Barbara Goss Levi Explained

Barbara Suzanne Goss Levi (born 1943) is an American physicist, physics writer, and editor.

Education and career

Levi is a graduate of Carleton College, where she majored in physics. She earned a Ph.D. in 1971 at Stanford University, concentrating in particle physics. Her dissertation, Low energy pion-nucleon scattering, was supported by the United States Atomic Energy Commission, and analyzed experimental data from the SLAC National Accelerator Laboratory.

She was a faculty member in physics at Fairleigh Dickinson University from 1970 to 1976, and at Georgia Tech from 1976 to 1980. She also consulted for the congressional Office of Technology Assessment through its period of operation from the 1970s until its closure in 1995, and was a researcher in arms control at Princeton University in the Center for Energy and Environmental Studies from 1981 to 1987, with a year on leave at Bell Labs. She was a visiting professor at Rutgers University in 1988–1989, and in the same years chaired the Forum on Physics and Society of the American Physical Society (APS).

Meanwhile, she became an assistant editor for the American Institute of Physics in 1969. After completing her doctorate, she continued at the American Institute of Physics as consulting editor from 1971 to 1987, associate editor from 1987 to 1988, and senior associate editor from 1989 to 1992, before becoming senior editor in 1992. During this period, she was a regular columnist for the Institute's magazine Physics Today, and edited the magazine's news section.
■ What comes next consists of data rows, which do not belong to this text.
With HISS, we obtain for Ag₂ZnSnSTe₃ (space group Cm, monoclinic) a calculated direct band gap of 0.861 eV and a hole eff. mass (directional harmonic avg.) of 0.265 m_0. Calculations on NaCaAt₃ (space group P6₃/mmc, hexagonal) (under 3 GPa) with r²SCAN+D4 yield an average volume per atom of 40.1 A^3/atom. With SevenNet-l3i5+D3(BJ) (machine-learned potential), we obtain for rhombohedral Bi2Te3 (space group R-3m) (+1.5% uniaxial strain along [11-20]) a lowest optical phonon frequency at Γ (imaginary shown as negative) of 38.06 1/cm. Calculations on InGeSb2 (space group R-3m) with HISS yield a lowest optical phonon frequency at Γ (imaginary shown as negative) of 72.94 1/cm. Calculations on CsRbAu2Br2F4 (space group Cm) with HSE (remark: doubtful) yield a hole eff. mass (directional harmonic avg.) of 2.806 m_0. Calculations on AuSn (space group P2₁/m, monoclinic) with GGA-PBEsol yield an E_f of -0.19 eV/atom. Experiment gives AuSn (hexagonal, P63/mmc) a formation enthalpy of -30.5 kJ/mol (298 K). With r²SCAN, we obtain for Ta5Rh (space group P4/mmm) an average volume per atom of 17.3 A^3/atom. With r²SCAN, we obtain for Hf₂ScN (space group P6₃/mmc, hexagonal) (uniaxial strain ∥ [112̄0]: -2.4%) a lowest optical phonon frequency at Γ (imaginary shown as negative) of 39.20 1/cm.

Computed values

- ZrGeO4 (zirconium germanate) (I4_1/a), Ag_Ge center, 1 in 4: DD-r2SCANH computed widest gap in the density of states around EF 3.219 eV, computed HOMO-LUMO gap 2.547 eV, net magnetic moment of the simulation cell (spin only) 1 μ_B, maximum local spin moment 0.313 μ_B
- Cs4Al4AsTe7 (P1), close pair: HSE12s computed widest gap in the density of states around EF 2.425 eV, computed HOMO-LUMO gap 2.425 eV
- CuHg2GaTe4 (I-42m), Ag_Cu center, 1 in 4: M06 computed widest gap in the density of states around EF 1.091 eV, computed HOMO-LUMO gap 1.091 eV
- In2PAs (Pmm2), v_P[0] center (site 2 of 3), 32-atom cell: r2SCAN0 computed widest gap in the density of states around EF 0.442 eV, computed HOMO-LUMO gap 0.000 eV
- kesterite CZGS (I-4), P_Ge center, 1 in 5: r2SCAN+rVV10 computed widest gap in the density of states around EF 0.462 eV, computed HOMO-LUMO gap 0.023 eV; vs experiment: undoped Cu2ZnGeS4 (I-4): band gap 2.11 eV (10 K, optical transmission)
- RhPoBr, v_Br[0] center in a sheet, 36-atom cell: DFT-LDA computed widest gap in the density of states around EF 0.585 eV, computed HOMO-LUMO gap 0.000 eV
- LiNbO3-type magnesium metatitanate (R3c), Cd_Ti center, 1 in 8: DFT (PBEsol) computed widest gap in the density of states around EF 2.815 eV, computed HOMO-LUMO gap 0.329 eV; vs experiment: undoped MgTiO3 (R-3): band gap 3.7 eV (298 K)
- MgAc2O4 (I4/mmm), N_O center (next to 2 Mg), 1 in 20: TASK (remark: doubtful) computed widest gap in the density of states around EF 1.978 eV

She stepped down as senior editor in 2003, continuing as a contributing editor.

Books

Levi is the editor of books including:

Recognition

Levi was named a Fellow of the American Physical Society in 1991, after a nomination from the APS Forum on Physics and Society, "for her objective analyses and expositions of the physics behind many nuclear weapons issues, and for her lucid explanations of current research for the readers of Physics Today". She was also elected as a Fellow of the American Association for the Advancement of Science in 1992.